From Deseret News archives:
Tupac Resurrection
If Tupac could talk to us now and some do believe the black Elvis will rise again he'd surely explain, with the conviction that sold 35 million records, exactly how and why he ended up shot to death in Las Vegas in Suge Knight's BMW.
Without that perspective, though, the picture is incomplete like "Tupac: Resurrection."
Produced and directed by MTV documentarian Lauren Lazin, the woman behind the music channel's "Sex in the 90s," "Rockumentary" and "Cribs" features, "Resurrection" is executive produced by Afeni Shakur, mother of Tupac and guardian of his legacy. Ms. Shakur's participation ensured there would be plenty of actual Tupac songs in the movie, as opposed to the seven previous Tupac documentaries by everyone from his bodyguard to his girlfriend's brother.
Detaching Tupac's voice from his image allows Lazin to splice pieces of different interviews into elongated conversations. Tupac's many fans will remember many quotes and perhaps even hear where one interview morphs into another. Newcomers will simply marvel at Tupac's insight and intelligence. But after you get past the device of Tupac as narrator, "Resurrection" provides little substantial new material.

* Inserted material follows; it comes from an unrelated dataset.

Computed values

With rev-vdW-DF2, we obtain for the reaction SiCl2I2* → SiCl2I* + I* on Si-terminated ZrSi2(021) (axes c < a < b) (remark: not checked against measurements) a reaction energy (each species adsorbed separately) of -1.76 eV. With ωB97M(2)//PBE0-D3(BJ), we obtain for the gas-phase reaction SrH2 → SrH + H (remark: not checked against measurements) a bond dissociation enthalpy at 298 K of 227.1 kJ/mol. Calculations on coherently strained V on Cu(100) (coverage of 1 monolayer) with r²SCAN+rVV10 yield a work function of 4.91 eV, a shortest distance from the first layer to substrate Cu of 2.62 Å, a Bader charge per atom of the first layer of 0.32 e, a magnitude of the top layer's Hirshfeld spin moment per atom of 0.79 μB and a top layer's d-band centre relative to the Fermi level of 0.52 eV. With harmonic transition-state theory on optB88-vdW//rev-vdW-DF2, we obtain for the reaction Ru(EtCp)(dmpd)* → Ru(cyclo[C(CHCH3)CHCHCHCH])(dmpd)* + H* on Ru(0001) precovered with 0.6 dmpd per nm² (1.59 nm² cell, dmpd: 2,4-dimethylpentadienyl) (remark: the same calculation in rev-vdW-DF2 missed its lab check on clean surfaces' barriers; any barrier to entering the layer is left out; may be too fast, as any rise to the separated fragments isn't counted) a log10 of the reaction probability per collision from the gas (300 °C, if the layer doesn't block it) of 0.0. Calculations on an O atom (bonded to 3 Ga; 2.33 Å from the defect) at an O vacancy holding two H (charge +2; as one H on metal and a hydroxyl; the missing O was bonded to 4 Ga; nearest metals Ga at 1.8 Å, Ga at 2.0 Å, Ga at 2.2 Å, Ga at 2.2 Å and Ga at 3.3 Å) in a-InGaO (In:Ga = 1:2) with DFT (r2SCAN) (remark: such values missed their lab check; a learned potential made the glass) yield a quadrupole coupling C_Q of ¹⁷O of 6.77 MHz and a field-gradient asymmetry η of 0.45. With r²SCAN + T-matrix and Boltzmann transport, we obtain for substitutional hydrogen on the phosphorus site (H_P) in 3C-gallium phosphide (charge state 0, optimized geometry with off-center H, similar to an interstitial-vacancy complex) (remark: this method missed its lab check) a lattice thermal conductivity at 300 K (1e17 defects/cm³) of 103 W/(m K), a lattice thermal conductivity at 300 K (1e18 defects/cm³) of 96.7 W/(m K), a lattice thermal conductivity at 300 K (1e19 defects/cm³) of 68.7 W/(m K), a lattice thermal conductivity at 300 K (1e20 defects/cm³) of 32.2 W/(m K) and a lattice thermal conductivity at 300 K (1e21 defects/cm³) of 13.3 W/(m K). With DFT-PBEsol, we obtain for Be/O co-substituted zinc-blende GaN with cation-site Be and anion-site O fractions of 4.17% and 4.17% respectively (zero pressure, one Ga46Be2N46O2 SQS) (remark: not checked against measurements) an energy relative to the wurtzite phase of 11.9 meV per formula unit. Calculations on gaseous HfF4(NMe3)⁻ (doublet, anion of: tetrafluoro(trimethylamine)hafnium) with ωB97X-D3(BJ) (remark: the ion is at best metastable) yield a Hf-F distance (center to ligand) of 1.990 Å, a Hf-N distance of 2.584 Å, a smallest F-Hf-F angle of 88 degrees, a largest F-Hf-F angle of 165 degrees, a smallest F-Hf-N angle of 78 degrees and a largest F-Hf-N angle of 85 degrees. With DD-RSH-CAM, we obtain for substitutional silicon on the fluorine site (Si_F) in rutile magnesium fluoride (remark: a charge may not be stable) an emission width at 300 K (hole capture at charge +2) of 1.08 eV. With HSE06 ΔSCF on r²SCAN+rVV10 geometries, we obtain for a Cl atom (no bond to the surface; accepting 2 H bonds from O) of reacted SiMe3Cl (split into C3H9Si (on O) and Cl (with no bond to the surface)) on OH/H-terminated Ge(100)-(2×1) (one of each per dimer, all OH on the same side of the dimer row) (adsorbate coverage of 0.78 per nm²) (remark: its lab check passed, but had no case like this; other products may be lower) a core-level Cl 2p3/2 binding energy (from the vacuum level of the adsorbate-free surface, calibrated to one measured line) of 202.25 eV. With DFT (r2SCAN), we obtain for substitutional antimony on the silicon site (Sb_Si) in low quartz (silica) (in the q = -1 charge state) (remark: such values missed their lab check) an initial-state O 1s binding-energy shift from the perfect crystal (mean over 2 atoms 2.0 Å from the defect's centre) of -1.69 eV, an initial-state O 1s binding-energy shift from the perfect crystal (mean over 2 atoms 2.1 Å from the defect's centre) of -2.35 eV, an initial-state Si 2p binding-energy shift from the perfect crystal (mean over 2 atoms 3.1 Å from the defect's centre) of -1.44 eV, an initial-state O 1s binding-energy shift from the perfect crystal (mean over 2 atoms 3.3 Å from the defect's centre) of -0.76 eV, an initial-state Si 2p binding-energy shift from the perfect crystal (mean over 2 atoms 3.3 Å from the defect's centre) of -1.14 eV and an initial-state O 1s binding-energy shift from the perfect crystal (mean over 2 atoms 3.6 Å from the defect's centre, the lower in value of 2 sorts there) of -0.82 eV. With r²SCAN+rVV10, we obtain for methoxo(methyl)bis(methylcyclopentadienyl)hafnium adsorbed on a full inhibitor layer of acetylacetone (enol) (bound by Hacac → C5H7O2* + ½ H2; 2.7 per nm²) on bare W(110) slab (in-plane cell area 1.48 nm²) a shortest distance from the molecule's H to an inhibitor's H of 2.06 Å, a height of the precursor's Hf above the undisturbed layer's top heavy atom of 3.5 Å and a net Bader charge of the adsorbed molecule of 0.00 e. With HSE06 ΔSCF on r²SCAN+rVV10 geometries, we obtain for a Bi atom (bonded to 3 Cl) of gaseous bismuth trichloride (BiCl3) (isolated molecule) (remark: its lab check passed, but lacked some of these elements; its calibration, in a metal, may not carry over) a core-level Bi 4f7/2 binding energy (from the vacuum level, calibrated to one measured line) of 166.80 eV. With RPBE//rev-vdW-DF2, we obtain for MoOI4/MoSi2(10-11) (hexagonal phase, Si termination) (remark: the same calculation in rev-vdW-DF2 missed its lab check on binding energies) a harmonic free energy of adsorption at 10 Pa (200 °C) of -0.30 eV, a harmonic free energy of adsorption at 10 Pa (300 °C) of 0.00 eV and a harmonic free energy of adsorption at 10 Pa (400 °C) of 0.30 eV. With RPBE//r²SCAN+rVV10, we obtain for the reaction CH3* → CH3(g) (desorption of a radical) at a surface Si atom at a step's edge on stepped (000-1) surface of 4H-SiC (bilayer step height), all other surface sites capped by H (neighbouring Si site occupied by H, cell area 2.62 nm²) (remark: not checked against measurements) a desorption energy of 3.08 eV. With PBEsol ΔSCF on r²SCAN+rVV10 geometries, we obtain for a surface Zn atom (bonded to 3 O, and to Cl of the adsorbate; 1.2 Å below the adsorbate-free surface's top heavy atom) beside intact adsorbed SiCl4 on pristine surface of amorphous InGaZnO4 (adsorbate coverage of 0.86 per nm²) (remark: its lab check passed, but had no case like this; one small patch, and a learned potential made the glass; at best metastable, as a reacted form is lower) a core-level Zn 2p3/2 binding-energy shift (relative to the substrate's own line) of 1.12 eV. Calculations on AlCpCl2 adsorbed on Al/Sc-terminated Al3Sc(111) with detailed balance with unit sticking on RPBE//rev-vdW-DF2 (remark: the same calculation in rev-vdW-DF2 missed its lab check on binding energies; some starts fell apart, so it may be short-lived) yield a log10 of the desorption rate constant in s⁻¹ (200 °C) of 11.4, a log10 of the desorption rate constant in s⁻¹ (300 °C) of 12.4 and a log10 of the desorption rate constant in s⁻¹ (400 °C) of 13.0. Calculations on a C atom (in C9H24HfN3; bonded to 3 H and N; one of 3 alike) of the adsorbed product of the step O-H* + Hf(NEtMe)4 → O-Hf(NEtMe)3* + HNEtMe on hydroxylated α-Al2O3(0001) (15.3 bridging OH/nm²) (adsorbate coverage of 0.73 per nm²) with r²SCAN on r²SCAN+rVV10 geometries (remark: the product may have lower forms) yield a Bader charge of C (ground state) of 0.40 e, a Bader charge of C (with the core hole, counting its charge) of -0.74 e, an adsorbate's gain of Bader electrons with the core hole (which overstates the charge transfer) of 0.11 and a range of the initial-state C 1s shifts over the like atoms (highest less lowest) of 0.12 eV. Calculations on gaseous Zr(NEtMe)4 (name: tetrakis(ethylmethylamido)zirconium (TEMAZ)) with ωB97M-V without VV10//ωB97X-D3(BJ) (remark: not checked against measurements) yield a mean static electronic polarizability of 34.6 Å³. With TASK, we obtain for a vacant O site with NH introduced, near the interface of amorphous Al2O3 on amorphous InGaZnO4 (in the amorphous Al2O3, 0.4 Å away from interface 2) (remark: one site in one model; the passivant doesn't stay bonded at the defect; includes a wider rearrangement of the stack; an unsure charge correction; the same calculation in HSE06 missed its lab check) a transition level above valence band of amorphous InGaZnO4 (+4/+3) of 0.97 eV and a transition level above valence band of amorphous InGaZnO4 (+3/0) of 0.69 eV. With PBEsol on r²SCAN+rVV10 geometries, we obtain for a polar o-phase (Pca21) Hf0.5Zr0.5O2 (001) film with 6 layers of metal ions and vacuum on both sides ([001] polar axis, layer-by-layer Hf/Zr ordering, O → 2 F exchange on both faces (2 per face per 26 Å²), faces assigned by as-cut polarity) (remark: not checked against measurements) an energy of the crystal that it was cut from relative to the bulk monoclinic (P21/c) phase of 55.8 meV per cation. Calculations on the gas-phase reaction TaMeCl4 → TaMeCl3 + Cl with a collision-limit estimate on r²SCAN-D4//PBE0-D3(BJ) (remark: not checked against measurements) yield a log10 of an upper bound on the high-pressure rate constant in s⁻¹ (200 °C) of -24.7, a log10 of an upper bound on the high-pressure rate constant in s⁻¹ (300 °C) of -17.3 and a log10 of an upper bound on the high-pressure rate constant in s⁻¹ (400 °C) of -12.2. Calculations on electron-impact ion-pair formation from gas-phase GeF4 giving GeF3⁺ and F⁻ with r²SCAN-D4//ωB97X-D3(BJ) (remark: not checked against measurements) yield a thermochemical threshold energy at 0 K of 12.08 eV. With r²SCAN+rVV10, we obtain for an O vacancy near the interface of orthorhombic Hf0.5Zr0.5O2(100) on amorphous SiO2 (0.3 Å into the orthorhombic Hf0.5Zr0.5O2 from interface 1, total charge 0, reaction: the O vacancy + H2 → 2 H on its cations) (remark: one path at one site in one model; the bonds that change differ from those named; not checked against measurements) an energy of the transition state relative to the neutral site alone and H2 in the gas of 1.26 eV and an energy of the final state relative to the neutral site alone and H2 in the gas of -0.44 eV.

For all but non-fans, the rest has been seen before, especially after Tupac moves to Marin City, Calif., catches on with the rap group Digital Underground and embarks on his solo career. This is where the "in his own words" format works worst. Instead of Tupac abruptly transforming from naive lip-syncher to tattooed Thug Lifer, we could have learned about the transition from the sculptors themselves (like Digital Underground leader Shock G and various Marin City no-names, who provide engrossing details in other documentaries).
Entire books, documentaries and Pulitzer Prizes have sprung from these events, yet "Resurrection" recycles Tupac's illogical insistence that he was set up by P. Diddy and Biggie Smalls. Oliver Stone would have won an Oscar with this material.
"Tupac: Resurrection" runs 90 minutes.